We can then have tests on the logic of editing a post on the new function and keep the tests on the original function focused solely on how all the functions are composed together. Of course we have to completely modify the previous tests now to reflect this refactoring effort, and since the old tests are no longer valid we have to be careful to create regressions since we are completely changing old tests and adding completely new tests.

The question is, was this refactor worth it? At an academic level it was because it gave us more pure functions that can be tested independently of each other. Each functional unit is very small and does only one thing in a well tested way.

However, at a practical level it thoroughly expands the code base by adding new data structures, classes, and layers in the application. These additional pieces of code need to be maintained and navigated through when bugs or changing requirements come down the pipeline.

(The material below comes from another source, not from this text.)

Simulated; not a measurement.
{"formula": "SrSO3", "space_group": "P2_1/m", "property": "band gap", "method": {"name": "HSE06, without phonons or spin–orbit coupling, but for the values that name the coupling", "program": "dft"}, "notes": ["HSE06's band edges were sought on its k-mesh, at points where the ground state's bands lie at or near their edges, and where its own levels pointed to a narrower gap. So a place that symmetry doesn't fix is usually taken from those bands, and is only rough.", "Coordinates of k are in the reciprocal axes of the conventional cell."], "structure": {"cell": {"a": 4.435, "b": 5.273, "c": 6.285, "beta": 105.89}, "sites": [["Sr", "2e", 0.1583, 0.25, 0.2776], ["S", "2e", 0.4237, 0.25, 0.8285], ["O", "2e", 0.7826, 0.25, 0.8745], ["O", "4f", 0.3164, 0.0212, 0.6758]], "relaxed_in": "r²SCAN", "starting_structure": "a calculated one from the Open Quantum Materials Database"}, "values": {"band_gap_eV": 5.97, "gap_type": "direct", "valence_top_at": "near k = (0.5, 0.33, −0.5)", "conduction_bottom_at": "near k = (0.5, 0.33, −0.5)", "least_direct_gap_eV": 5.97, "band_gap_with_spin_orbit_eV": 5.97}, "ground_state": {"method": "r²SCAN", "program": "dft", "energy_above_hull_meV_per_atom": 71, "band_gap_eV": 4.93, "magnetic_order": "none"}, "notes_on_the_results": {"notes": ["The valence bands are as high at a point near k = (0.5, 0.23, −0.5), to within 0.01 eV.", "Spin–orbit coupling doesn't change the gap in r²SCAN on this structure, and so is taken not to change HSE06's."], "on_the_method": {"known_error": "In our tests on crystals other than halides to which it gave 4 to 6 eV, HSE06 missed 14 measured band gaps by 0.4 eV on average, nearly always too narrow, and 28 edges of absorption by as much, either way."}}, "run_times": {"this_property": ["HSE06 single point with band energies (10 atoms, 36 k-points, bands at 6 k-points): 15 s on 16 vCPUs (AMD EPYC).", "r²SCAN+SOC single point with band energies (10 atoms, 60 k-points, with a search for the band edges over many further k-points): 8 s on 16 vCPUs (AMD EPYC).", "Together these used 6.1 vCPU-minutes.", "Of these, the runs added for a study of the band edges with spin–orbit coupling (methods run: r²SCAN+SOC) used 2.1 vCPU-minutes.", "A calculation may also rest on runs that weren't added for it."]}}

Additional unit tests have to then be created to verify the composition of these functions are done in the correct and expected manner.

Another practical issue that brings this to a wall is that you are usually working with a team that has various skill and code quality concern levels, combined with the need to get a product and/or feature out to customers so it can generate revenue and be iterated on further.

It also increases the need for more thorough integration tests. An example of this is if the function that actually performs the edit requires the post to have a non-null creation date, or only is allowed to edit non-published posts. This function will have unit tests surrounding it to make sure it surfaces the correct error when it is passed data that it considers bad, but there is no way to automatically know that this new requirement is not satisfied by callers of the function with unit tests alone, and this error will only be caught when the system is running as a holistic unit.

So what’s the solution? There really is no good solution. Integration tests are just as important as unit tests in my opinion, but having a comprehensive set of unit and integration tests that easily survive refactoring is extremely time consuming and may not be practical to the business objectives at hand.

Integration tests by themselves can usually withstand implementation level refactorings, but they are usually much slower to perform, in some cases are completely unable to be run in parallel, require more infrastructure and planning to setup properly (both on a code and IT level), and they make it harder to pinpoint exactly where a bug is occurring when a test suddenly fails.